## Requirement
Go through the listing below and report how many lines contain the word "mean"; write no other words.

## Data

* * *

Crystal, Case, Theory, Remark, Result
"loss of one O atom from adsorbed RuO(C6H6) to the Ru(10-15) surface, leaving Ru(C6H6)* and O*", -, rev-vdW-DF2, this method puts whole depositions too far uphill; a bond is so stretched that an adsorbate may be little more than its pieces, reaction energy (each species adsorbed separately) -0.56 eV
clean Mo(110), "reaction Hf(MeCp)2Me(OMe) → Hf(MeCp)2Me* + OMe* (Hf(MeCp)2Me(OMe) = methoxo(methyl)bis(methylcyclopentadienyl)hafnium), supercell area of 1.12 nm²", RPBE//r2SCAN+rVV10, not checked against measurements; other bonds change too, "reaction energy (from the separated reactants to the adsorbed products, with the surface annealed) 0.44 eV"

At the r²SCAN+U shifted to the HSE06 gap level, Bi<sub>5</sub>MnFe<sub>4</sub>O<sub>15</sub> [No. 1] shows a calculated absorption onset relative to the band gap of 0.57 eV, an energy at which direct absorption first reaches 10 per micrometre of 3.63 eV, a direct absorption coefficient at 589 nm of 0.00 per μm and a photovoltaic efficiency limit of a 0.5 μm film from direct optical transitions of 3.4 %.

{"compound": "GeCSi6", "space_group": "Pm, monoclinic", "method": "DFT (PBE)", "remark": "doubtful: it includes the strain energy of another functional's geometry", "mixing enthalpy with respect to R3m GeSi3 and R3m CSi3 [meV/atom]": 49.87}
At the ωB97M-V//PBE0-D3(BJ) level, the gas-phase reaction [GaCl2(OH)]2 → 2 GaCl2(OH) (remark: not checked against measurements) shows a dissociation enthalpy at 298 K of 199.9 kJ mol⁻¹, a ΔG (298 K, 1 bar) of 139 kJ mol⁻¹, a ΔG (500 K, 1 bar) of 96 kJ mol⁻¹ and a ΔG (700 K, 1 bar) of 53 kJ mol⁻¹.
At the ωB97M-V//PBE0-D3(BJ) level, the gas-phase reaction [Ca(NMe2)2]2 → 2 Ca(NMe2)2 (remark: not checked against measurements) shows a dissociation enthalpy at 298 K of 270.7 kJ mol⁻¹, a ΔG (298 K, 1 bar) of 214 kJ mol⁻¹, a ΔG (500 K, 1 bar) of 176 kJ mol⁻¹ and a ΔG (700 K, 1 bar) of 138 kJ mol⁻¹.
According to CCSD(T)//PBE0-D3(BJ), the gas-phase reaction [Cu(NH2)]2 → 2 Cu(NH2) (remark: not checked against measurements) has a dissociation enthalpy at 298 K of 257.6 kJ mol⁻¹.
According to ωB97M-V//PBE0-D3(BJ), the gas-phase reaction [NbMe5]2 → 2 NbMe5 (remark: not checked against measurements; the dimer is a loose pair) has a dissociation enthalpy at 298 K of 12.9 kJ mol⁻¹, a ΔG (298 K, 1 bar) of -33 kJ mol⁻¹, a ΔG (500 K, 1 bar) of -69 kJ mol⁻¹ and a ΔG (700 K, 1 bar) of -104 kJ mol⁻¹.
At the r2SCAN+rVV10//PBE0-D3(BJ) level, the gas-phase reaction Mo2O2Cl8 → 2 MoOCl4 (remark: not checked against measurements) shows an enthalpy of dissociation at 298 K of 36.5 kJ mol⁻¹.
At the PBE0-D3(BJ) level, the gas-phase reaction [Cu(iPr-amd)]2 → 2 Cu(iPr-amd) (iPr-amd: N,N'-diisopropylacetamidinato) (remark: not checked against measurements; the functionals disagree widely) shows a dissociation enthalpy at 298 K of 409.6 kJ mol⁻¹ and a ΔrS(298 K, 1 bar) of 248 J/(mol K).
According to r2SCAN-D4//PBE0-D3(BJ), the gas-phase reaction [GaBr3]2 → 2 GaBr3 has a dissociation enthalpy at 298 K of 83.6 kJ mol⁻¹.
At the ωB97M-V//PBE0-D3(BJ) level, the gas-phase reaction [MoEt5]2 → 2 MoEt5 (remark: not checked against measurements; a ground state's spin is unsure; the dimer is a loose pair) shows a dissociation enthalpy at 298 K of 25.2 kJ mol⁻¹, a ΔG (298 K, 1 bar) of -32 kJ mol⁻¹, a ΔG (500 K, 1 bar) of -75 kJ mol⁻¹ and a ΔG (700 K, 1 bar) of -117 kJ mol⁻¹.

DFT results

ωB97M(2)//PBE0-D3(BJ) run on gas-phase reaction Mo(PhEt)2 → Mo(PhEt) + PhEt, PhEt: ethylbenzene (remark: not checked against measurements) finished: ΔH_rxn at 298 K = 390.0 kJ mol⁻¹
harmonic transition-state theory on RPBE//rev-vdW-DF2 run on reaction Ti(CH3NCH2)(N(CH3)2)3* → Ti(N(CH3)2)3* + CH3NCH2* on Al-terminated γ-TiAl(110) (remark: may include the slab's own magnetism; a lower path, on which other bonds change too, may exist) finished: decadic logarithm of the forward rate coefficient in s⁻¹ at 200 °C = 9.7, decadic logarithm of the forward rate coefficient in s⁻¹ at 300 °C = 10.4, decadic logarithm of the forward rate coefficient in s⁻¹ at 400 °C = 10.9, common logarithm of the rate constant of the back reaction in s⁻¹ per site, at 300 °C and unit coverages = 0.3
PBE0-D3(BJ)/SMD//B3LYP-D4 run on aqueous cleavage of the Si-O bond of Si(CH2SiH3)(OH)2-OSiH3 (a cluster model of a low-k film or a silane's monolayer) by H3PO4, 3 additional explicit H₂O, etchant at 1 mol L⁻¹, associative reaction path (remark: this method missed its lab check) finished: G(reactant complex) − G(separated reactants) at 25 °C = 8.5 kJ mol⁻¹, relative Gibbs energy of TS1 (Si-O formation, 25 °C, separated reactants taken as zero) = 61.1 kJ mol⁻¹, free energy of intermediate 1 (adduct) at 25 °C with respect to the separated reactants = 56.4 kJ mol⁻¹, TS2 free energy referenced to the free reactants (H-transfer step, T = 25 °C) = 62.7 kJ mol⁻¹, second-intermediate free energy referenced to the free reactants (adduct, 25 °C) = 62.8 kJ mol⁻¹, G_rel of TS3 (breaking Si···O bond, 2 H transfers, zero at separated reactants, 25 °C) = 78.4 kJ mol⁻¹
r2SCAN+rVV10 run on a free-standing (-101) film of 8 cation layers cut from monoclinic (P21/c) Hf0.5Zr0.5O2, Hf and Zr in alternate planes, with 2 H2O taken up on each face per 35 Å² cell (remark: not checked against measurements) finished: ⟨M–H2O⟩ bond length for surface H2O on 1 metal center = 2.29 Å, average q_Bader of surface H2O bound to 1 cation = 0.01 e
rev-vdW-DF2 run on pristine (0001) face of the α polymorph of Al2O3, ordered monolayer of the thiol C10H5F17S (R-SH → RS* + H*, R = 1H,1H,2H,2H-perfluorodecyl, H* on a surface anion), 2.56 molecules/nm², 1 per cell (remark: not checked against measurements) finished: energy change per molecule on reaction of the gas with the uncoated surface (negative if energy is released) = -2.34 eV, ΔE_rxn per unit area (vs uncoated surface + gas, negative if exothermic) = -6.0 eV/nm²
optB88-vdW//rev-vdW-DF2 run on surface step CH3C(C)C(CH2)CH3* + O* → CH3C(C)C(CH)CH3* + OH* on the (0001) face of ruthenium (remark: the same calculation in rev-vdW-DF2 missed its lab check) finished: E_a relative to separately adsorbed reactants = 1.53 eV
PBE0-D3(BJ) on r2SCAN+rVV10 geometries run on low-density non-crystalline SiO2, one H2O molecule, site of lowest insertion energy in one supercell, nearest atom of the unperturbed glass 3.02 Å from its center, tightest contact H–O 2.21 Å (remark: not checked against measurements; the glass is a bond-switching model) finished: dissolution energy (referenced to the free gas, negative if favorable) = -0.44 eV
HSE run on a-InGaZnO4 containing one V_O (cooling rate = 270 K/ps), sample #5 (168 atoms), Fermi level at the CBM, relative to ½O2 (remark: a learned potential made the glass; not checked against measurements; corrected for the glass's own relaxation; a lower path may be missing) finished: combined formation (lowest) and long-range migration energy, E_f + E_b, in the +2 charge state = 3.45 eV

GeSi2C2Sn (P3m1), (11-20) surface, 5.3 Å film by PBE+D3 -> work function 4.35 eV
orthorhombic CdAl2 (Immm), (100) slab, 13.0 Å thin film by PBEsol -> work function 4.05 eV
hexagonal NiHI (P63/mmc), (11-20) slab, 11.1 Å thin film by PBEsol -> work function 5.23 eV
FeB-type TiSi (Pnma), (010) slab, 5.5 Å thin film by PBE -> work function 4.09 eV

Calculated properties

## TiHfN2Cl2 in P2_1/m
GLLB-SC results
calculated lowest direct band-gap energy E_dir: 2.286 eV

## hexagonal close-packed Pt, (11-20) facet, 8.3 Å slab
DFT (PBE) results
E_surf: 1.82 J m-2
expt.: Pt (Fm-3m): mean surface energy 2.28 J/m² (at the melting point)

## Si2GeSn in P3m1, (11-20) facet, d_slab = 6.2 Å, hydrogen termination
PW91 results
remark: doubtful: it includes the strain energy of another functional's geometry
surface formation energy with respect to the bulk and H2 molecules: 0.089 J m-2

## Mo-Al compound MoAl12 in Im-3, (0 0 1) facet, 7.5 Å slab
DFT (PBEsol) results
average distance from each atom to its closest neighbor: 2.673 angstrom
slab thickness between the outermost nuclei: 6.294 angstrom
shortest interatomic distance: 2.641 angstrom

## manganese bismuth indium telluride MnBiInTe4 in R3m, freestanding sheet, 1 monolayer
DFT-LDA results
remark: doubtful: it includes the strain energy of another functional's geometry
heat of formation: -0.11 eV atom⁻¹

## In5Al2GaP3Sb5 in Pm
DFT (PBEsol) results
volume per atom: 28.8 Å³ per atom

## ZrCd2 in I4/mmm, (110) surface, 4.4 Å film
DFT (PBEsol) results
E_surf: 1.28 J m-2

## W-Mo compound WMo in Imma, (0 0 1) facet, 18.0 Å slab
DFT (PBEsol) results
calculated band-gap energy: 0.00 eV

## Sn2SiGeS8, freestanding sheet
DFT (PBE) results
electron affinity: 5.67 eV

## spinel Zn2SnO4 in Fd-3m, neutral Zn-on-Sn antisite, 28-atom cell
HSE03 results
calculated E_gap (HOMO-LUMO): 0.000 eV

## indium aluminum gallium antimonide In2AlGaSb4 in I-4
DFT (PBEsol) results
G_VRH: 25.05 GPa
Hill Young's modulus E_H: 63.99 GPa
ω_max(Γ) of the simulation cell: 307.5 1/cm
ΔE_mix vs. I-42d InGaSb2 and I-42d InAlSb2: 1.246 meV atom⁻¹
Poisson's ratio (Voigt–Reuss–Hill average): 0.277
H_V (empirical estimate): 3.783 GPa

## Ga4AlN5 in I-4, C substituting for N (next to 4 Ga), 1 in 15
PBE+D3(BJ) results
remark: doubtful: the moment doesn't fit the electron count, so bands are partly filled on this k-mesh
calculated widest gap in the density of states around E_F: 2.147 eV
calculated E_gap (HOMO-LUMO): 0.000 eV
expt.: Al0.2Ga0.8N (alloy, wurtzite, P63mc): band gap 3.88 eV (film, 295 K, optical transmission)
Calculations on interstitial N in V (Im-3m) (most stable site, N next to 6 V) with r²SCAN (remark: run without spin, though r2SCAN would give the crystal moments) yield a closest N-V contact of 1.90 angstrom and a shortest distance from N to any V site of the undistorted host lattice of 1.49 angstrom.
Computed values

With r²SCAN+rVV10, we obtain for the reaction BuSH → C4H9S* + H* (by C-H scission; BuSH = butanethiol) on bare Pt(111) (1.07 nm² cell) (remark: its electronic state is in doubt) a Bader atomic charge of the Pt atom taking part in the reaction, at the transition state of 0.03 e, a Bader atomic charge of the C atom taking part in the reaction, at the transition state of -0.08 e and a Bader atomic charge of the H atom taking part in the reaction, at the transition state of 0.08 e.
First-principles data

- Sc2SSe2, two-dimensional crystal: PBE E_vac − E_CBM 5.05 eV
- TiHfPb2O6 (space group P4mm): PBEsol+U harmonic average of the effective mass of holes over crystal directions 0.524 m_e, G_VRH 46.67 GPa, modulus of elasticity (Hill average) 124.5 GPa, elastic tensor component C11 261.4 GPa, elastic tensor component C12 88.05 GPa
- W2TiMoO8 (space group Cm): r2SCAN density of states within about 0.4 eV of the Fermi energy 0.281 states/eV per atom
- Ni3Co5Fe2 (space group P3m1): PBEsol cell volume per atom 10.5 Å^3/atom
- Ni2H (space group R-3m), ferromagnetic configuration: PBE highest spin moment of any atom 0.215 μ_B
- Pb2Ge5Si5 (space group P3m1): PBE density of states within about 0.4 eV of the Fermi energy 0.106 states/eV per atom
- GaAgCaSb2 (space group P3m1), biaxial ε∥ = +2%, (0001) plane: PBEsol ε⊥ (normal to the (0001) plane) -1.875 %
- AgK5Te3 (space group P-62m): SevenNet-l3i5 (machine-learned potential) elastic tensor component C44 1.92 GPa, isotropic Poisson ratio (VRH) 0.291, speed of sound (longitudinal, polycrystalline) 2.069 km/s, S-wave velocity of the polycrystalline material 1.124 km/s, Debye temperature derived from elastic moduli 104.2 K
- Al2ScLaO6 (space group I-42m): PBEsol harmonic average of the effective mass of holes over crystal directions 1.026 m_e
- Cu4CaLi (space group Cmmm), biaxial ε∥ = +0.5%, (100) plane: AM05 cell volume per atom 15.3 Å^3/atom
- Zn6MnV (space group P4/mmm), biaxial ε∥ = -2.4%, (001) plane: AM05 (remark: doubtful) total magnetic moment per atom 0.18 Bohr magnetons per atom
- NbZr2HfS8 (space group Pmm2): PBE wavenumber of the lowest-lying optical phonon at the Brillouin zone centre (negative if imaginary) -103.0 cm-1
- Hf2Ti3C2N3 (space group Cm), biaxial ε∥ = -4.5%, (010) plane: PBEsol longest center-to-vertex distance in the N coordination polyhedron 2.213 angstrom, ε⊥ (normal to the (010) plane) 2.816 %
- W2TaO8 (space group Amm2), uniaxial [010] strain of -0.8%: PBEsol cell length a 3.804 angstrom, length of lattice vector b 6.495 angstrom, lattice parameter c 10.30 angstrom, mass density 8.834 g/cc, average nearest-neighbor distance 1.912 angstrom, shortest O–neighbor distance in the first coordination shell 1.893 angstrom
- Zn8S7Se (space group P3m1), +1.5% biaxial strain in (0001), no Poisson relaxation: PBE strain energy 3.895 meV per atom, average of the two in-plane principal stresses (tension taken as positive) 2.329 GPa
- Sn11Si (space group Cm): PET-OMat-S (machine-learned potential) (remark: without LO-TO splitting) highest Γ-point phonon frequency 290 cm-1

With hybrid DFT (HSE06), we obtain for ZnGaNO (space group Pca21) a computed smallest direct gap of 2.645 eV.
Calculated properties

We ran r²SCAN+rVV10 on NaBa4TlN2 [Amm2] and found that its density is 5.37 g cm⁻³, its E_coh is 3.26 eV per atom and its density of states at the Fermi level is 0.42 per eV per atom.
When V3RhH [Pm-3m] is calculated with r²SCAN+rVV10, the average volume per atom is 11 Å^3/atom.
When antifluorite dirhodium phosphide is calculated with GGA-PBEsol, the electrical resistivity at 300 K is 4 uOhm cm.
When AlB2C [C2/m] (no spin) is calculated with r²SCAN, the ΔE_f is 0.3 eV per atom.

Simulation summary

PW91 run on trigonal BiGeSb₃Te₇ (space group P3m1) (remark: doubtful: the gap is so narrow that the bands may be inverted) finished: mh* (harmonic average over directions) = 0.062 m0
WC run on cubic Cu₃NPd (space group Pm3̄m) finished: near-Fermi-level density of states (DOS, window half-width ≈ 0.2 eV) = 0.097 states/eV per atom
PBEsol run on VMn (space group Pm-3m) finished: cell parameter a = 2.837 Å, calculated density = 7.698 g cm⁻³, mean nearest-neighbor separation = 2.457 Å, shortest bond length from V to its first coordination sphere = 2.457 Å, d_max from V to its first coordination shell = 2.457 Å [measured: a = 2.904 Å (powder, X-ray Debye-Scherrer)]
HSE06@PBE run on trigonal ClPZr (space group P3m1), (0001) plane strained biaxially by +1.6% finished: calculated band gap = 2.6 eV
LDA run on rhombohedral Br₃Cs₂I₃Sn (space group R3m), +2% (112̄0) biaxial strain, out-of-plane dimension fixed finished: calculated minimum direct band gap = 0.529 eV [measured: unstrained Br3Cs2I3Sn (cubic, Fm-3m): band gap = 1.43 eV]
MACE-MPA-0 (machine-learned potential) run on monoclinic N₃TaW₂ (space group Cm) finished: ΔEf = -0.5 eV atom⁻¹
PBE+D3(BJ) run on rhombohedral Hf₂Se₆Ti (space group R3̄), +2.4% axial strain along [112̄0] at fixed cross-section finished: E(ε) − E(0) = 4.161 meV/atom, σ (uniaxial, tension positive) = 2.607 GPa
r²SCAN run on HgZnO2 (space group Cmmm) finished: atomic volume = 15 Å³ per atom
Simulation summary

crystal	symmetry	system	method	work function Φ [eV]	measured
Pd₅GaAs	P4/mmm, no. 123	(113) face	r2SCAN	4.85	-
Hf₅Ru₃	P4/mmm, no. 123	(104) face	r2SCAN	4.42	-
TaMn₂B₄	Immm, no. 71	(112) face	r2SCAN	4.65	-
La₃Co₂Ga₃	C2/m, no. 12	(001) face, spin-unpolarized	r2SCAN	3.00	-
Pd₄Au₃Ga	I4/mmm, no. 139	(100) face	r2SCAN	5.05	-
Ir3Sn4	Pnma	(100) surface	r2SCAN	4.22	-
PdTl₂	I4/mcm, no. 140	(332) face	r2SCAN	3.80	-
InSnTe₂	R-3m, no. 166	(10-11) face	r2SCAN+rVV10	4.29	-
ThRu₂B₂	Fddd, no. 70	(110) face	r2SCAN	4.40	-
CrAu₄	I4/m, no. 87	(121) face	r2SCAN	4.96	-
RbCu₄S₃	P4/mmm, no. 123	(101) face	r2SCAN	3.79	-
BaRuGa₃	Pm-3m, no. 221	(310) face	r2SCAN	3.55	-
Zr3Bi	I-4	(001) surface	r2SCAN	3.52	-
RuGa₂	Fddd, no. 70	(131) face	r2SCAN	4.63	-
Ti5O2	C2/c	(112) surface	r2SCAN	3.87	-
NaCu₂S₂	P-3m1, no. 164	(20-21) face	r2SCAN	4.44	-
Hf₃Ge	P4₂/n, no. 86	(001) face	r2SCAN	4.21	-
SnIr₂O₆	C2/m, no. 12	(001) face	r2SCAN+rVV10	5.56	-
alpha-niobium subcarbide	Pnma, no. 62	(101) face	r2SCAN	3.63	-
BaPb3-type yttrium trialuminide	-	(20-25) face	r2SCAN	4.06	-
Ti3C2Bi	P63/mmc	(0001) surface	r2SCAN	4.79	-
α-zirconium	-	(10-10) face	r2SCAN+rVV10	3.84	Zr (α, P63/mmc): work function 4.05 eV
Ta₂Nb	P-3m1, no. 164	(01-11) face	r2SCAN	4.75	-
GdPtZn₂	Cmcm, no. 63	(112) face	r2SCAN	3.76	-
DFT results

loss of one I atom from adsorbed SiBrI<sub>2</sub> to the surface, forming SiBrI* and I*, on Si-terminated WSi<sub>2</sub>(112) in the tetragonal phase by rev-vdW-DF2 (remark: not checked against measurements) -> energy change of the surface reaction, each species adsorbed on its own -0.50 eV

{"formula": "intermetallic NbAu2", "sg": "Cmcm", "xc": "PET-MAD-S 1.6 (machine-learned potential)", "ΔE_f [eV per atom]": -0.13}
{"formula": "PbSrHfS4", "sg": "Cmmm", "xc": "GGA-PBEsol", "ΔE_f [eV per atom]": -1.35}
{"formula": "Zr3CoNi2Al3", "sg": "P-62m", "xc": "r2SCAN+rVV10", "ΔE_f [eV per atom]": -0.61}
{"formula": "Hf2TaSe6 (hafnium tantalum selenide)", "sg": "C2/m", "case": "sheet, 1 layer", "xc": "DFT-LDA", "remark": "doubtful: it includes the strain energy of another functional's geometry", "ΔE_f [eV per atom]": -1.07}
{"formula": "Au2BaGeTe4", "sg": "I222", "xc": "HSE", "ΔE_f [eV per atom]": -0.62}
{"formula": "Fe2Ge3Sc4Si", "sg": "Cm", "xc": "GGA-PBEsol", "ΔE_f [eV per atom]": -0.70}
{"formula": "intermetallic ZrPtGa2", "sg": "Pnma", "xc": "HSE", "remark": "doubtful: it includes the strain energy of another functional's geometry", "ΔE_f [eV per atom]": -0.91}
{"formula": "intermetallic Ca4Ag3PdZn2", "sg": "C2", "xc": "HSE", "ΔE_f [eV per atom]": -0.39}
{"formula": "Nb3MoAs6 (niobium molybdenum arsenide)", "sg": "Cm", "xc": "PET-OMAD-S (machine-learned potential)", "ΔE_f [eV per atom]": -0.42}
{"formula": "intermetallic BaAu2Sn2", "sg": "P4/nmm", "xc": "GGA-PBEsol", "ΔE_f [eV per atom]": -0.65}
{"formula": "Pu2Pd2In", "sg": "P4/mbm", "xc": "DFT-LDA", "remark": "not the ground state; doubtful: it includes the strain energy of another functional's geometry", "ΔE_f [eV per atom]": -0.48}
{"formula": "Hg3Zn4Te7 (mercury zinc telluride)", "sg": "Cm", "xc": "SevenNet-l3i5 (machine-learned potential)", "ΔE_f [eV per atom]": -0.34}
{"formula": "Ag4In4S5Se3", "sg": "P1", "xc": "MACE-MPA-0 (machine-learned potential)", "ΔE_f [eV per atom]": -0.44}
{"formula": "intermetallic HfTa6Mo2", "sg": "C2/m", "xc": "r²SCAN", "ΔE_f [eV per atom]": -0.08}
{"formula": "intermetallic YCuBi2", "sg": "P4/nmm", "xc": "DFT-LDA", "remark": "doubtful: it includes the strain energy of another functional's geometry", "ΔE_f [eV per atom]": -0.45}
{"formula": "intermetallic Sc8Cd3Ag", "sg": "C2/m", "xc": "r²SCAN", "ΔE_f [eV per atom]": -0.18}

* * *

## Your response
2